The compressed timescale and close collaboration drew from a more agile work cycle, as Flux's developers were working while we were designing. We used several Goal-Directed Design® techniques to move the design forward, including personas, scenarios and workflows.  

Our work made it easy for visitors to browse for ideas, explore commonalities, conduct comprehensive analyses, and offer feedback.

 

Whiteboarding

We quickly sketched the functionality that needed to be present on different screens, and gestured at the page layout:

Whiteboard sketch of common product database interface with interaction notes 

Whiteboard sketch of common product database interface with interaction notes 

 

wireframes

We started to ground the design with common use cases and scenarios during the wireframing stage:

Wireframe of common product database interface. This is one screen from a series of storyboards.

Wireframe of common product database interface.
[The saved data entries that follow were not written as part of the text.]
{"compound": "ScYLa₂O₆", "space_group": "P3m1", "method": "DFT (PBE)", "average electron effective mass [m₀]": 1.72}
{"compound": "ScAl2B3N6", "space_group": "P-6m2", "system": "on the lattice of GaAl2B3N6", "method": "r2SCAN+D3(BJ)", "density of states within about 0.4 eV of the Fermi energy [states/eV per atom]": 0.126}
{"compound": "ordered Hf₀.₄Ti₀.₆N", "space_group": "R-3m", "system": "+1.6% strain applied along the [0001] axis", "method": "PET-OMat-S (machine-learned potential)", "E_strained − E_unstrained [meV/atom]": 2.734, "uniaxial normal stress (compression negative) [GPa]": 5.222}
{"compound": "Fe₂SrP₄O₁₄", "space_group": "P-1", "system": "+3% (001) biaxial strain", "method": "rSCAN", "remark": "not the ground state; doubtful", "average electron effective mass [m₀]": 6.95}
{"compound": "ordered Mg₀.₅Zn₀.₅O", "space_group": "P-3m1", "system": "-2.4% strain applied along the [11-20] axis", "method": "DFT (LDA)", "harmonic mean of the directional hole effective masses [m₀]": 1.163}
{"compound": "InSbSe₂Te", "space_group": "R3m", "method": "PBE+D3(BJ)", "lattice parameter a [Å]": 4.121, "lattice parameter c [Å]": 28.05, "theoretical density [g/cm³]": 6.305, "avg. NN distance rNN [Å]": 2.853, "shortest center-to-vertex distance in the Se coordination polyhedron [Å]": 2.811, "first-shell Se bond distance (max.) [Å]": 3.005}
{"compound": "HfMo3N4", "space_group": "C2/m", "system": "+3.6% uniaxial strain along [100], other dimensions held", "method": "DFT (PBEsol)", "density of states within about 0.2 eV of the Fermi energy [states/eV per atom]": 0.420, "E_strained − E_unstrained [meV/atom]": 28.90, "uniaxial normal stress (compression negative) [GPa]": 23.71}
{"compound": "WCaO₃", "space_group": "Pm-3m", "method": "PET-OMAD-S (machine-learned potential)", "lowest optical phonon frequency at Γ (imaginary shown as negative) [1/cm]": -89.32}
{"compound": "PtHfS₂Se₂", "space_group": "C2/m", "method": "optB88-vdW", "remark": "doubtful: it includes the strain energy of another functional's geometry", "E_form [eV per atom]": -0.95}
{"compound": "CsCl-type FeCo", "lab value": "ordered moment 2.9 μB (for Fe, ordered alloy, neutron diffraction and magnetometer)", "method": "DFT (r2SCAN)", "density of states within about 0.2 eV of the Fermi energy [states/eV per atom]": 0.346, "⟨vF⟩ [10⁵ m/s]": 6.612, "spin polarisation near the Fermi level [%]": -24.49, "maximum spin magnetic moment on a single atom [μ_B]": 3.027}
{"compound": "ordered Hf₀.₅Zr₀.₅Se₃", "system": "2D slab, both in-plane lattice constants changed by +2%", "method": "DFT (PBEsol)", "remark": "doubtful", "CBM depth below vacuum [eV]": 4.90}
{"compound": "YLuSi2O7", "space_group": "C2", "method": "hybrid DFT (HSE06)", "calculated band gap Eg [eV]": 6.61}
{"compound": "TiO₂", "space_group": "P6₂22", "method": "PET-OMat-S (machine-learned potential)", "lowest optical phonon frequency at Γ (imaginary shown as negative) [1/cm]": -39.34}
{"compound": "Sn₂Ge₂SSe₃", "space_group": "Pm", "method": "DFT (LDA)", "harmonic mean of the directional hole effective masses [m₀]": 0.231}
{"compound": "WZrC", "space_group": "Pm", "method": "PET-MAD-S 1.6 (machine-learned potential)", "E_form [eV per atom]": 0.05}
{"compound": "Nb₂ZrHfO₈", "space_group": "C2/m", "method": "MACE-MPA-0 (machine-learned potential)", "polycrystalline shear modulus in the Voigt-Reuss-Hill approximation [GPa]": 70.58, "VRH-averaged elastic modulus E [GPa]": 189.7}
{"compound": "Sn₂CdMgO₄", "space_group": "Pm", "method": "MACE-MPA-0 (machine-learned potential)", "E_form [eV per atom]": -1.58}
{"compound": "CaCNP", "space_group": "R3m", "method": "DFT (PBEsol)", "cell volume per atom [Å^3/atom]": 19.3}
{"compound": "LiGaSe2", "space_group": "R3m", "system": "+2.4% shear strain between [1-100] and [0001]", "method": "PET-OMAD-S (machine-learned potential)", "remark": "without LO-TO splitting", "ω_max(Γ) [1/cm]": 434}
{"compound": "4H-SiC", "system": "+1% (0001) biaxial strain", "lab value": "unstrained SiC (4H polytype, P63mc): band gap 3.26 eV", "method": "HSE06@PBE", "calculated band gap Eg [eV]": 3.18}
{"compound": "Ni₂Pt", "space_group": "I4/mmm", "system": "at the lattice parameters of FeNi₂", "method": "DFT (PBEsol)", "avg. NN distance rNN [Å]": 2.390, "average Pt-site bond length (12 nearest neighbors) [Å]": 2.509}
{"compound": "CrZr₂HfN₄", "space_group": "P4mm", "method": "BLYP", "remark": "not the ground state", "magnetization M [μ_B/atom]": 0.35}
{"compound": "Cr₂ZrHf₂N₅", "space_group": "R3m", "system": "+1.5% (0001) biaxial strain", "method": "MACE-MPA-0 (machine-learned potential)", "E_strained − E_unstrained [meV/atom]": 6.035, "average of the two in-plane principal stresses (tension taken as positive) [GPa]": 5.989}
{"compound": "hcp Ag", "space_group": "P63/mmc", "lab value": "volume 17.81 Å³/atom (diffraction)", "method": "r2SCAN+rVV10", "cell volume per atom [Å^3/atom]": 17.1}
{"compound": "cubic perovskite NbCsO₃", "method": "SevenNet-0 (machine-learned potential)", "E_form [eV per atom]": -2.22}
{"compound": "pre-perovskite TiPbO₃", "system": "-1.5% (001) biaxial strain", "lab value": "unstrained TiPbO3 (I4/m): volume 14.65 Å³/atom (293 K, diffraction)", "method": "PET-MAD-S 1.6 (machine-learned potential)", "cell volume per atom [Å^3/atom]": 14.3}
{"compound": "CoCaO₂", "space_group": "P4/mmm", "system": "+1% strain applied along the [100] axis", "method": "DFT (PBE)", "density of states within about 0.2 eV of the Fermi energy [states/eV per atom]": 0.766, "⟨vF⟩ [10⁵ m/s]": 2.702, "spin polarisation near the Fermi level [%]": -74.92, "maximum spin magnetic moment on a single atom [μ_B]": 1.745, "E_strained − E_unstrained [meV/atom]": 0.623, "uniaxial normal stress (compression negative) [GPa]": 1.533}
{"compound": "ZrCl₄", "space_group": "P2/c", "system": "at 6 gigapascals", "method": "HSE06@PBE", "calculated band gap Eg [eV]": 4.54}
{"compound": "HgPbSTe", "space_group": "R3m", "method": "PBEsol0", "calculated band gap Eg [eV]": 0.68}
{"compound": "Ni₄AlLiSe₈", "space_group": "F-43m", "method": "SevenNet-l3i5 (machine-learned potential)", "remark": "without LO-TO splitting", "ω_max(Γ) [1/cm]": 337}
{"compound": "NbSSe", "space_group": "R3m", "system": "+1.6% biaxial strain in the (0001) plane, other dimensions held", "method": "DFT (LDA)", "density of states within about 0.2 eV of the Fermi energy [states/eV per atom]": 0.942, "⟨vF⟩ [10⁵ m/s]": 2.205}
{"compound": "CuLiS", "space_group": "F-43m", "method": "DFT (PBEsol)", "lowest optical phonon frequency at Γ (imaginary shown as negative) [1/cm]": 168.2}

Computed values

ZrSe3 (space group P21/m), -0.75% uniaxial strain along [100] by r²SCAN+D3(BJ) -> cell parameter a 5.385 Å, b 3.762 Å, lattice constant c 9.485 Å, density 5.719 g/cm3, average nearest-neighbor distance 2.540 Å, minimum first-shell distance around Se 2.346 Å [experimental value: ZrSe3 (P21/m): a = 5.411, b = 3.749, c = 9.44 Å (on the paper's own axes)]
Al3P2As (space group P3m1), -3.6% uniaxial strain along [0001] by r²SCAN+D3(BJ)-ATM -> frequency of the lowest Γ-point optical mode (negative values denote imaginary frequencies) 79.93 cm⁻¹, average electronic part of the relative permittivity 7.596, static refractive index n(0) averaged over directions 2.756, Δn (n_e − n_o) -0.040
Ti8C5 (space group R-3m, no. 166) by AM05 (remark: doubtful: it includes the strain energy of another functional's geometry) -> formation energy -0.8 eV atom⁻¹
Y3Al2InN6 (space group P31m, no. 157) by DFT (PBEsol) -> mean atomic volume 15 Å^3/atom
PdCo2Pt3Ni2 (space group P4mm, no. 99) by EAM (force field) -> frequency of the lowest Γ-point optical mode (negative values denote imaginary frequencies) 51.10 cm⁻¹
L10 NiFe by DFT (PBE) -> density of states N(E) averaged over approximately E_F ± 0.2 eV 0.638 states/eV per atom, average v_F 4.685 10⁵ m/s, spin polarization ratio near the Fermi energy -44.29 %, highest spin magnetic moment among all atomic sites 2.633 Bohr magnetons, E − E(P4mm) -32.91 meV atom⁻¹ [experimental value: Fe0.5Ni0.5 (alloy, Fm-3m): ordered moment 2.6 μB (for Fe, neutron diffraction and magnetometry)]
Hf2VSnSe8 (space group P-3m1, no. 164) by vdW-DF-cx -> density of states N(E) averaged over approximately E_F ± 0.4 eV 0.309 states/eV per atom, spin polarization ratio near the Fermi energy 60.36 %, highest spin magnetic moment among all atomic sites 1.370 Bohr magnetons
tetragonal perovskite barium metatitanate, -1.5% uniaxial deformation along [001] by DFT (PBE) -> energy difference ΔE with respect to the unstrained lattice 0.670 meV atom⁻¹, axial stress under uniaxial loading (tensile positive) -0.895 GPa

This is one screen from a series of storyboards.

 

high fidelity visual design & branding

We played with geometric patterns and riffed off a Swiss modern style to align with the brand attributes of precision, fact, and standardization:

The visual design is based on the Swiss Modern style, a look associated with standards, straightforwardness, and facts.

The visual design is based on the Swiss Modern style, a look associated with standards, straightforwardness, and facts.

impact

Our clients presented the sustainable building product portal at a major building tech conference, which was so positively received that they secured another round of funding to pursue sustainable building projects in software.